EXTRACT —
Wednesday, July 6th, 2011

The Worldwalkers are a group of plane-hopping adventurers, constantly on their guard against impossible perils from all sides. Many of these hazards they have unintentionally created, and they are as much working to undo their mistakes as stay one step ahead of the enemies that hound them.

The group originally had six players, but now has five. The lineup of the Worldwalkers is prone to flux from time to time.

Heroes of the Worldwalkers

Tristan Ebonsong
Elf/dragon (dragonborn) Avenging Paladin of Mystra (Scion of Arkhosia)
First Appearance: Ch 1
Player: Brian Kurtz
Tristan is irrepressibly confident and goes about his adventures in good humor. When his companions are threatened or his honor impugned, however, he flies into an unstoppable fury the likes of which few have ever seen. Despite frequent claims that he follows a dead goddess, he wields the awesome silver fire of Mystra, Goddess of Magic, in an endless battle against her foes: Cyric, Mask, and many others. His current quest involves finding and repairing an ancient artifact called the Gatekeeper Staff.

WORK TO BE COMPLETED —
Using the text on the Worldwalkers, answer these:
(a) How many players did the group have originally, and how many does it have now?
(b) In which chapter does Tristan Ebonsong first appear?
(c) What is the name of the ancient artifact that Tristan's current quest involves finding and repairing?

SOURCE MATERIAL —
of deposition by the precursor alone, or a window's upper end, is therefore no sign that it's stable. In the other limit, if its carbon can also become graphite with no barrier, which may be too easy, the precursor alone first goes on depositing at 250 °C in rev-vdW-DF2. Only bare C atoms and chains become graphite, so any other fragments can jam the face, and delay that by over 100 K.", "rev-vdW-DF2": 0.0, "r²SCAN+rVV10": 0.0, "optB88-vdW": 0.0, "RPBE": 0.0}], "agreement": {"margin": 25.0, "all methods but RPBE": {"on_each_member's_sign": {"agree": 1, "disagree": 0, "too_close_to_tell": 22}, "on_each_pair's_order": {"agree": 22, "disagree": 0, "too_close_to_tell": 231}}, "all methods": {"on_each_member's_sign": {"agree": 1, "disagree": 0, "too_close_to_tell": 22}, "on_each_pair's_order": {"agree": 22, "disagree": 0, "too_close_to_tell": 231}}, "r²SCAN+rVV10 against rev-vdW-DF2": {"on_each_member's_sign": {"agree": 1, "disagree": 0, "too_close_to_tell": 22}, "on_each_pair's_order": {"agree": 22, "disagree": 0, "too_close_to_tell": 231}, "mean_difference": -22.8, "mean_absolute_difference_as_percent_of_the_mean_size": 77.8, "mean_absolute_difference_in_changes_between_members_as_percent_of_their_mean_size": 73.5}, "optB88-vdW against rev-vdW-DF2": {"on_each_member's_sign": {"agree": 3, "disagree": 0, "too_close_to_tell": 20}, "on_each_pair's_order": {"agree": 52, "disagree": 0, "too_close_to_tell": 201}, "mean_difference": -14.1, "mean_absolute_difference_as_percent_of_the_mean_size": 48.1, "mean_absolute_difference_in_changes_between_members_as_percent_of_their_mean_size": 48.3}, "RPBE against rev-vdW-DF2": {"on_each_member's_sign": {"agree": 8, "disagree": 0, "too_close_to_tell": 15}, "on_each_pair's_order": {"agree": 127, "disagree": 0, "too_close_to_tell": 126}, "mean_difference": 10.9, "mean_absolute_difference_as_percent_of_the_mean_size": 51.9, "mean_absolute_difference_in_changes_between_members_as_percent_of_their_mean_size": 51.7}}}]}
"Ir", "Ir", "Ir", "Ir", "Ir", "Ir", "Ir", "Ir", "Ir", "Ir", "Ir", "Ir", "Ga", "Ir", "Ir", "Ir", "Ir", "Ir", "Ir", "Ir", "Ir", "Ir", "Ir", "Ir", "Ir", "Ir", "Ir", "Ir", "Ir", "Ir", "Ir", "Ir", "Ir", "Ir", "Ir", "Ir", "Ir", "Ir", "Ir", "Ir", "Ir", "Ir", "Ir", "Ir", "Ir", "Ir", "Ir", "Ir", "Ir", "Ir", "Ir", "Ir", "Ir", "Ir", "Ir", "Ir", "Ir", "Ir", "Ir", "Ir", "Ir", "Ir", "Ir", "Ir", "Ir", "Ir", "Ir", "Ir", "Ir", "Ir", "Ir", "Ir", "Ir", "Ir", "Ir", "Ir", "Ir", "Ir", "Ir", "Ir"], "cell": [[8.154992, -2.718331, 0.0], [2.718331, 8.154992, 0.0], [0.0, 0.0, 19.742347]], "positions": [[7.862167, 2.61574, 15.986941], [2.439555, 2.580487, 15.990119], [2.449249, 5.325943, 15.690962], [10.607865, 5.345712, 15.985617], [7.906655, -0.112527, 15.989084], [9.242774, 3.94861, 17.820194], [3.804907, 3.974709, 17.820828], [6.506702, 1.243737, 17.818276], [1.087267, 1.241804, 17.854621], [9.255061, 1.240956, 17.817589], [10.581593, 5.312348, 0.01543], [7.879153, -0.09422, 0.015616], [7.889282, 2.580076, 0.014194], [2.468996, 2.606364, 0.014599], [2.445352, 5.318546, 0.015055], [1.087238, 1.24023, 1.91554], [9.257924, 1.240919, 1.952983], [9.243788, 3.945299, 1.952179], [3.806738, 3.972148, 1.951622], [6.511803, 1.241992, 1.952692], [2.43999, 2.580106, 3.780899], [2.450042, 5.320454, 4.080862], [5.17481, 2.61932, 3.786057], [7.906333, -0.126909, 3.785045], [7.864709, 2.609989, 3.785818], [8.727551, 2.321579, 13.660355], [2.728253, 3.430675, 13.656254], [10.326663, 4.483548, 13.651998], [7.054732, 0.14378, 13.648507], [1.094301, 1.241119, 13.956552], [2.429282, 5.318165, 11.788965], [4.640369, 3.69447, 11.832001], [6.77828, 2.093577, 11.854587], [8.985515, 0.402867, 11.830274], [8.430172, 4.201234, 11.819494], [7.092221, 0.162926, 9.880873], [1.09841, 1.237415, 9.882675], [8.691927, 2.301832, 9.868942], [2.74623, 3.390555, 9.886294], [10.31543, 4.518094, 9.882697], [8.988033, 0.408166, 7.948353], [2.982314, 1.498993, 7.946151], [2.463292, 5.30794, 7.982087], [4.638811, 3.689912, 7.946206], [6.794849, 2.055738, 7.957729], [2.730662, 3.430017, 6.112184], [10.332284, 4.486908, 6.122046], [7.054622, 0.14909, 6.119043], [1.106791, 1.233085, 5.818259], [8.729445, 2.319582, 6.116669], [2.427007, -0.108151, 15.984463], [7.877754, 5.30714, 15.996021], [5.170944, -0.113337, 15.689031], [5.174432, 2.628032, 15.983278], [5.187376, 5.317319, 15.99399], [3.806689, 1.227343, 17.81817], [6.527967, -1.458677, 17.822018], [3.788974, 6.678402, 17.816356], [6.525335, 3.963206, 17.858304], [6.539985, 6.682131, 17.82293], [5.1429, 2.5953, 0.012926], [5.158579, 5.342617, 0.014366], [2.452057, -0.138794, 0.013518], [7.90629, 5.326086, 0.01587], [5.166095, -0.11602, 0.015876], [6.524734, 3.960064, 1.915313], [6.538888, 6.67803, 1.950493], [3.807595, 1.227009, 1.95216], [6.525663, -1.46271, 1.952881], [3.791846, 6.67762, 1.951214], [7.873726, 5.297464, 3.781945], [5.167379, -0.120206, 4.086509], [10.613087, 5.337836, 3.786083], [5.184427, 5.309302, 3.781919], [2.429282, -0.111051, 3.78376], [3.28983, -0.408041, 13.654348], [8.165983, 6.145091, 13.655902], [4.888968, 1.747661, 13.654662], [4.319211, 5.589617, 13.657944], [6.511474, 3.986168, 13.980606], [5.164976, -0.133194, 11.782135], [7.358494, -1.723139, 11.821846], [4.070907, 7.495205, 11.82169], [6.269948, 5.820713, 11.828331], [3.009945, 1.48998, 11.822493], [4.369683, 5.593766, 9.890314], [6.529615, 3.949827, 9.880104], [3.252494, -0.419694, 9.883267], [8.174239, 6.105352, 9.883946], [4.887558, 1.783438, 9.882655], [6.271275, 5.853246, 7.949023], [8.420791, 4.212161, 7.94485], [5.170935, -0.121709, 7.98574], [7.352213, -1.754574, 7.948531], [4.074565, 7.49501, 7.951048], [8.169674, 6.150849, 6.113196], [4.893477, 1.754077, 6.118065], [4.329916, 5.593173, 6.119718], [6.52588, 3.956625, 5.824447], [3.291018, -0.409259, 6.119244]]}}], "run_times": ["r²SCAN equation of state in the DFT code (1 atoms): 7 s on 16 vCPUs (AMD EPYC).", "vibrations with the learned potential PET-OMat (108 atoms): 88 s on 16 vCPUs (AMD EPYC).", "search for sites, and vibrations, with the learned potential PET-OMat, 4 runs (88 to 108 atoms): 100 to 235 s each on 16 vCPUs (AMD EPYC).", "r²SCAN relaxation, 14 runs (88 to 108 atoms): 32 to 871 s each on 16 vCPUs (AMD EPYC, Intel Xeon).", "search for the boundary's structure with the learned potential PET-OMat, 3 runs (88 to 100 atoms): 63 to 69 s each on 16 vCPUs (AMD EPYC)."]}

REPLY TO THE TASK —
(a) Six originally; five now.
(b) Ch 1.
(c) The Gatekeeper Staff.